At first you would probably say “Yes of course it will”. Having only 16 restarts concurrently vs 32 should cut the stress in half… Well not exactly. The point here is that this setting is:
- A per host setting and not cluster wide
- Addressing power on attempts
So what is the problem with that exactly? Well in the case of the per host setting, if you have a 32 node cluster and 8 would fail, there would still be a max of 384 VMs power on attempts concurrently. (32 – 8 failed host) * 16 VMs max restart per host. Yes it is a lot better than 768, but still a lot of VMs hitting your storage.
But more importantly, we are talking power-on attempts here! A power-on attempt does not equal the boot process of the virtual machine!
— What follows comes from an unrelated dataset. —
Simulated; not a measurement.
{"formula": "MnPtGe", "space_group": "Pnma", "property": "magnetic ground state among collinear orders", "method": {"name": "r²SCAN", "program": "dft", "known_error": "On metals of V to Ni other than oxides and halides in our tests, it told rightly whether a magnet has a net moment or is an antiferromagnet in 82 of 96, made strong magnets' net moments 14% too large on average, and gave moments to 13 of 22 that have no magnetic order. Its competing phases and elements may have used any of our builds. Put on one zero, their energies agreed within 0.13 meV per atom in nine of ten, but about one magnetic run in fifty ended in another state."}, "notes": ["The moments are spins alone, and a site's is that within a sphere whose radius is about 0.4 of its atom's shortest bond.", "The values with spin–orbit coupling rest on a further run, with no atom moved and the spins started along c. All the others leave it out.", "Plain r²SCAN's moments in the antiferromagnetic metals that we tested were about right where the measured ones are large, but 1 to 2 μB too high where those are about 2 μB or less. Plain r²SCAN also gives moments, small or large, to many metals that have no magnetic order.", "r²SCAN's large moments on Mn made several metals' volumes over 5% too large in our tests."], "caution": "Some of these results are doubtful; see the notes after them.", "values": {"magnetic_order": "antiferromagnetic", "kind_of_order_is_decided_in_this_method": true, "net_moment_μB_per_formula_unit": 0.0, "site_moments_μB": {"Mn": [4.15, -4.15], "Pt": [0.05, -0.05]}, "with_spin_orbit": {"sizes_of_spin_moments_μB": {"Mn": 4.15}}, "without_it_on_the_same_k_points": {"sizes_of_spin_moments_μB": {"Mn": 4.15}}, "list_of_orders": [{"order": "the ground state's order (spins opposed in half of the Mn–Mn pairs at 3.19 Å, none at 3.45 Å and none at 7.14 Å)", "energy_meV_per_magnetic_atom": -77}, {"order": "spins opposed in half of the Mn–Mn pairs at 3.19 Å, none at 3.45 Å and all at 7.14 Å", "energy_meV_per_magnetic_atom": -69}, {"order": "spins opposed in all of the Mn–Mn pairs at 3.19 Å, half at 3.45 Å and half at 7.14 Å", "energy_meV_per_magnetic_atom": -54}, {"order": "spins opposed in all of the Mn–Mn pairs at 3.19 Å, all at 3.45 Å and all at 7.14 Å", "energy_meV_per_magnetic_atom": -33}, {"order": "parallel spins", "energy_meV_per_magnetic_atom": 0}]}, "measured": ["Measured on MnPtGe (P-62c): saturation moment per atom 1.1 μB (powder, 1.8 K, SQUID magnetometry)."], "structure": {"cell": {"a": 6.355, "b": 3.871, "c": 7.89}, "sites": [["Mn", "4c", 0.0314, 0.25, 0.1655], ["Pt", "4c", 0.276, 0.25, 0.863], ["Ge", "4c", 0.1693, 0.25, 0.5615]], "relaxed_in": "r²SCAN", "starting_structure": "a guess, made by putting other elements into another crystal's structure, and relaxing or resizing it with learned potentials"}, "ground_state": {"method": "r²SCAN", "program": "dft", "energy_above_hull_meV_per_atom": 21}, "notes_on_the_results": {"notes": ["By their coarse meshes of k-points, the list's energies can be several meV off.", "Spins are opposed in half of the Mn–Mn pairs at 3.28 Å and in none at 3.45 Å. The spins form (010) layers 1.9 Å apart, two up and two down.", "This is the lowest state found from 22 collinear starts. The list's distances and energies, per Mn, are from rougher runs with fewer k-points, on one structure close to the final one. With the two compared states relaxed and with the full k-points, this state lies 50 meV per Mn below parallel spins. The list leaves out further states, from −20 up.", "In its magnetic order, a distortion shifts atoms by up to 0.02 Å, which is averaged out in the structure that is given."]}}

It is just the initial process that flips the switch of the VM from “off” to “on”, check vCenter when you power on a VM, you will see the task as completed during the boot process of your VM. Reducing this number will reduce the stress hostd, but that is about it. In other words, if you lower it to 16 you will have less power-on attempts concurrently, but they will be handled fast by HOSTD and before you know it 16 new power-on attempts will be done, and near simultaneous!
The only way you can really limit the hit on storage and virtual machines sharing this storage would be by enabling Storage IO Control. SIOC will ensure that all VMs who are in need of storage resources will get it in a fair manner. The other option is to ensure that you are not overloading your datastores with a massive amount of VMs and not the IOPS to back the boot storm process up. I guess there is no real need to be overly concerned here though… How often does it happen that 50% of your environment fails? If it does, are you worried about that 15 minute performance hit, or worried about those 50% of the VMs being down?